▸ **Questions to answer**:
1 - Which aspects of ZFS does the storage post list as the most important? Give every one.
2 - Answer these questions from the storage post:
(a) What drives make up the RAIDZ in the author's setup?
(b) About how much did the array cost?
(c) What is the author's one gripe with ZFS?

▸ **Passage for review**:
Michael Altfield's gravatar

*Cheap*, Redundant, Multi-TB, Storage Solution

Storage is getting so cheap these days. So cheap, in fact, that multi-terabyte home servers are now economically feasible.

The emergence of cheap 1 terabye hard drives and ZFS perfectly compliment each other. Like others, I've embraced these two technologies to build myself a redundant, multi-TB disk array with 3x1TB drives running in a RAIDZ on OpenSolaris for about $300.

Introduction

ZFS

ZFS is the new Sun filesystem that was designed for the 21st century. It's extremely easy to implement, even easier to maintain, insanely resilient, and quite scalable. This post isn't about ZFS, so I'll refrain from going (too much) into its features, but here's the most important aspects (obtained from wikipedia):

  • Open Source and Free
  • Integrity Checking and Automatic Repair
  • Software RAID(Z)
  • Compression
  • Portable
  • Easy
  • Automagic

Pitfall

When it was all said and done, I did have (just) one gripe with ZFS: it currently doesn't allow adding drives to virtual devices (such as a RAIDZ).

In ZFS, you have a pool that contain virtual devices that contains physical disks. A virtual device is a collection of physical disks in one of the following configurations: striped, cloned, or RAIDZ (2). In my setup, I have a single RAIDZ virtual device made up of 3x1TB drives.

Currently, you can only add more virtual devices to the zpool. This means that if you have a 3 drive RAIDZ in your zpool and want to add 1 drive to your RAIDZ, you can't. The only thing you can do (if you want to have a RAIDZ to get redundancy and at least 75% data usage) is add 3 _more_ drives. For more info, see this post about a proposed Expand-O-Matic RAID-Z.

▸ **Record extracts**:
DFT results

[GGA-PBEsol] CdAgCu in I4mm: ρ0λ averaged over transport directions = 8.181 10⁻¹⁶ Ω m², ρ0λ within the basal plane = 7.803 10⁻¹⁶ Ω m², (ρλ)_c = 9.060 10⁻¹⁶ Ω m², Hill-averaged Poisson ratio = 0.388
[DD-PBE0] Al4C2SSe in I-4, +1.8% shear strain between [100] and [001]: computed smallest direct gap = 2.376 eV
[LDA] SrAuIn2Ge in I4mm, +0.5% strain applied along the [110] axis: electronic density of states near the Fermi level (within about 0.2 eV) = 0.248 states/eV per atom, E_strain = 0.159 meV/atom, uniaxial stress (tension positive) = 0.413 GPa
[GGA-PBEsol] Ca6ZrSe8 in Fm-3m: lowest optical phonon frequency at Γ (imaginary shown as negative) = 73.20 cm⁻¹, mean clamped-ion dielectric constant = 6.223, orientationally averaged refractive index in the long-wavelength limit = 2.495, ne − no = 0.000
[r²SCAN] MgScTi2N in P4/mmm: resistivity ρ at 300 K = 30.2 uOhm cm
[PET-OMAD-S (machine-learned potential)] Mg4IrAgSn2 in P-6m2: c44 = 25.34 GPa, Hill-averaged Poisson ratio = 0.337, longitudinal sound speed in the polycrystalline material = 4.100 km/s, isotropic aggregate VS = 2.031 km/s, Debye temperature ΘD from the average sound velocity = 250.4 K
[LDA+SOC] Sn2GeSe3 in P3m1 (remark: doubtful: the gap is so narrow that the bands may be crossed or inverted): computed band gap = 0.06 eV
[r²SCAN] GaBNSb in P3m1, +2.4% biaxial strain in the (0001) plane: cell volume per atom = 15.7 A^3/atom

---

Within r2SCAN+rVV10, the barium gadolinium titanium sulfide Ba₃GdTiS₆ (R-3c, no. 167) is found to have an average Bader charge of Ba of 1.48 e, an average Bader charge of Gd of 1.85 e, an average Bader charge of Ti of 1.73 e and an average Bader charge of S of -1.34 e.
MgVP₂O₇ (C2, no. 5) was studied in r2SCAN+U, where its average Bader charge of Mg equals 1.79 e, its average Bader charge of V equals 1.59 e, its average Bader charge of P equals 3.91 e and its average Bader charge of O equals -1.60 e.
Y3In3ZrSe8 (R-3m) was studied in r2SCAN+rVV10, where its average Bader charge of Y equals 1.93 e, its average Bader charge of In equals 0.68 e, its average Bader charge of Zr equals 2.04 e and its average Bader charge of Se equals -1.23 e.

▸ **Response list**:
1 -
Open Source and Free
Integrity Checking and Automatic Repair
Software RAID(Z)
Compression
Portable
Easy
Automagic

2 -
(a) Three 1TB drives (3x1TB).
(b) About $300.
(c) ZFS currently doesn't allow adding drives to virtual devices such as a RAIDZ.